Right now, the house once located steps from the beach at 1123 Harbor Avenue now sits in a lot down the road owned by the Port of Seattle, and historians gathered this month to raise awareness about efforts to relocate it. Though not an official city landmark, the cottage stands out as one of those classic, quirky Seattle sites — and, boy, if those walls could talk, they would tell some stories.

Its owner was a total rock star 🪨

During the Great Depression, Eva Falk built the cabin with her mother, gathering more than 15,000 stones from the shores of Alki via wagon and trading meals to Hooverville residents in exchange for masonry work. And if you’re thinking, well, why not do things a more conventional way, that’s just not how she rolled.

From all accounts, Eva was a bit of a bohemian, joining a cult-like religious order called the Seventh Elect Church, a reclusive colony once based in Ballard that required its members to leave their hair long and “avoid blood.” Indiana-born lead preacher David Salwt once chose Eva to be his high priestess — but they eventually divorced.

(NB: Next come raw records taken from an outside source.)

DFT results

PET-OMat-S (machine-learned potential) gives the (110) facet of hafnium monosulfide (HfS) (I41md, #109) (3.6 Å thick layer) a surface energy of 1.41 J/m2. r2SCAN predicts that N substituting for O (site 3 of 3) in WPO5 (C2/c) (1 in 20) has a lattice constant a of 7.104 Å, a lattice constant b of 7.817 Å, a lattice constant c of 7.265 Å, a mean distance from the doped site to its nearest neighbour of 1.588 Å and a change in volume per atom of -0.592 %. HSE12 gives the (11-20) facet of GdKTe2 (R-3m, #166) (8.9 Å thick layer) a net magnetic moment of 1.75 μB/atom. AM05 predicts that CuHfPd (I4mm, #107) has a density of states within about 0.2 eV of the Fermi level of 0.399 states/eV per atom and a mean Fermi velocity of 4.934 10⁵ m/s. r2SCAN gives aluminum replacing zirconium in dizirconium silicide (Zr2Si) (I4/mcm, #140) (1 in every 16 substituted) a substitution energy of 1.41 eV. HISS gives the (100) facet of Ga4Mg2Y (C2/c, #15) (8.1 Å thick layer) a work function of 3.89 eV. PBEsol+SOC gives Ni3Cu5 (Cmmm) (remark: doubtful: the average over energy may be far from the value at the Fermi level itself, and can even change the other way) a density of states within about 0.4 eV of the Fermi level of 1.072 states/eV per atom. HSE12 predicts that the (10-11) facet of Al3Co2 (R-3m, #166) (7.1 Å thick layer) (remark: doubtful: it includes the strain energy of another functional's geometry) has a surface energy of 1.33 J/m2. HISS gives Cs2SrMnBr6 (P-3m1) a computed band gap of 5.07 eV. r2SCAN predicts that a neutral tin-on-lithium antisite (site 1 of 2) in CoLi2S4Sn (Pc, #7) (simulation box of 32 atoms) has a computed gap between filled and empty levels of 0.194 eV. SOGGA predicts that the (10-10) facet of Sc3Si2Zn4 (P-62m, #189) (22.2 Å thick layer) has a work function of 3.35 eV. HSE06 gives a neutral Zr vacancy in Zr4FeGa (P4/mcc) (24-atom cell) a density of states within about 0.4 eV of the Fermi level of 0.812 states/eV per atom. vdW-DF-C09 gives an atomically thin sheet of F8HfSn2 an ionization energy of 6.53 eV. HSE06 predicts that Br6K4Mn (R-3c, #167) has a computed widest gap near the Fermi level of 4.460 eV, a computed gap between filled and empty levels of 4.460 eV and a largest spin moment on one atom of 4.681 μB. PET-OMat-S (machine-learned potential) gives B4Ni6PdPt (Amm2, #38) a formation energy of -0.19 eV/atom. PET-MAD-S 1.6 (machine-learned potential) predicts that the (11-20) facet of KLaSSe (R3m, #160) (8.6 Å thick layer) has a surface energy of 0.69 J/m2.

Calculated properties

According to PBEsol, chalcopyrite-type CuN$_2$P ([001] axis strained uniaxially by -1.6%) has a cell volume per atom of 9 Å^3/atom.

At the WC level, Mn$_2$N [Pnnm] ((001) plane strained biaxially by +2%) shows an electronic DOS in a window of about ±0.2 eV centered on the Fermi energy of 0.617 states/eV per atom, a spin polarisation near the Fermi level of -17.51 % and a maximum local spin moment of 2.293 μ_B. Experiment gives unstrained Mn2N (ξ-Fe2N type, Pbcn) an ordered moment of 1.4 μB (for Mn, 230 K, neutron diffraction).

At the PBEsol level, CCoFe$_2$Y [P4/mmm] (remark: doubtful: the cell is unstable against strain in DFT) shows a bulk modulus of 192 GPa.

According to PBEsol+SOC, HfOs4Zn2Ge [P4/mmm] has an electronic DOS in a window of about ±0.2 eV centered on the Fermi energy of 0.828 states/eV per atom.

According to r2SCAN, Al2O3 [Pbcn] has a crystal density of 4.081 g/cm³, a mean NN distance of 1.857 Å, a lattice parameter along the a axis of 7.012 Å, a cell parameter along the b axis of 4.796 Å, a lattice parameter c of 4.935 Å and a mean bond length between the Al site and its 6 nearest neighbours of 1.924 Å. In the lab, Al2O3 (phase not stated) shows a density of 3.97 g/cm³ (298 K, fibers).

At the r2SCAN+rVV10 level, SnVPt2Se8 [P2/m] shows a lattice parameter along the a axis of 6.478 Å, a cell parameter along the b axis of 3.704 Å, a lattice parameter c of 11.16 Å, a crystal density of 7.388 g/cm³, a mean NN distance of 2.535 Å and an angle β between the conventional lattice vectors a and c of 90.17 °.

According to r2SCAN, Co3Pt2Fe3 [R-3m] has a crystal density of 11.94 g/cm³, a mean NN distance of 2.531 Å, a lattice parameter along the a axis of 4.162 Å, a lattice parameter c of 20.43 Å and a mean bond length between the Fe site and its 8 nearest neighbours of 2.550 Å.

At the PET-OMAD-S (machine-learned potential) level, BiS$_4$Tl$_2$Y [P$\bar{1}$] shows a cell volume per atom of 25 Å^3/atom.

According to r2SCAN, Sb2S2Se [I41md] (remark: doubtful: it includes the strain energy of another functional's geometry) has an enthalpy of formation of -0.1 eV/atom.

At the LDA level, SeSn [P6$_3$/mmc] (keeping the SnS lattice) shows a calculated energy band gap of 0.0 eV. Measurements on unstrained SeSn (B29, Pnma) find a band gap of 0.88 eV.

According to r2SCAN, C$_5$Si$_2$Ti$_2$W [R3m] (external pressure of 5 GPa) has a change in cell volume of -2.334 %.

At the HSE06 level, Ag$_4$CaMgS$_8$Si$_2$ [Amm2] shows a calculated lowest direct bandgap of 2.691 eV.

KNiGaF6 (P312, #149), up-up-down magnetic order by mBEEF => magnetic moment per atom 0.1 μB per atom
ordered MgSe0.25S0.25Te0.5 (Ama2, #40) by mTASK => calculated electronic band gap 4.5 eV
Hg4SnS4Te (R3m, #160) by DFT (PBEsol) => density 8.781 g/cc, mean nearest-neighbour (NN) spacing 2.743 Å, unit-cell edge length a 3.986 Å, lattice parameter c 48.52 Å, ⟨dNN⟩ (Hg site, 6-fold coordination) 2.805 Å
Bi7SbSe12 (Pm, #6) by HSE06+D3(BJ) => calculated smallest direct gap 1.557 eV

“Giving shelter to anybody” 🏠

While still a wild child, Eva got remarried to a circus strongman (who could reportedly bend horseshoes with his teeth), performed on the vaudeville circuit, and hitchhiked from Seattle to New York when she was 20. At one point, Eva tried to enter a West Seattle beauty queen contest, but was disqualified because she was a divorceé. *Clutches pearls*

Not one for shyness, Eva also posed naked in public for a “calendar,” further scandalizing the Seattle community. And while the Seventh Elect Church participation appeared to phase out not long after her first marriage ended, Eva remained a vegetarian at a time when that was considered, like, totally weird.

She also was a mother to three children and had a generous spirit, opening the doors to the Stone Cottage for those who were “shunned by society,” according to Southwest Seattle Historical Society’s Taisa Williams. Eva — who lived in the cottage up until her death in 1997 at the age of 92 — once told her daughter Carmacita, “This house is for giving shelter to anybody and anything.”

What’s next? 💡

HIstorians are hoping to find a more permanent home for the cottage, possibly on Alki near the Statue of Liberty replica. One idea from the Save the Stone Cottage coalition would be to transform it into a pottery studio or community center with the Seattle Parks and Recreation Department once the interior is restored.

Most of the exterior is intact. Eva’s family salvaged original stained glass windows and the front door, which currently reside in another location. However, the stones are the main attraction — as they happen to carry significance for local tribes. “The hills and the valleys and the rocks contain the memories of the Duwamish people,” said Ken Workman, the fourth great-grandson of Chief Seattle. “So when it came to the cottage being moved, I realized that those rocks contain those memories.”

But the process to move the cottage once again won’t be easy and will likely take 2-3 years — and possibly $300,000. In the meantime, those interested in getting a glimpse at its stony facade can stop along Harbor Avenue and dream of a beachier time.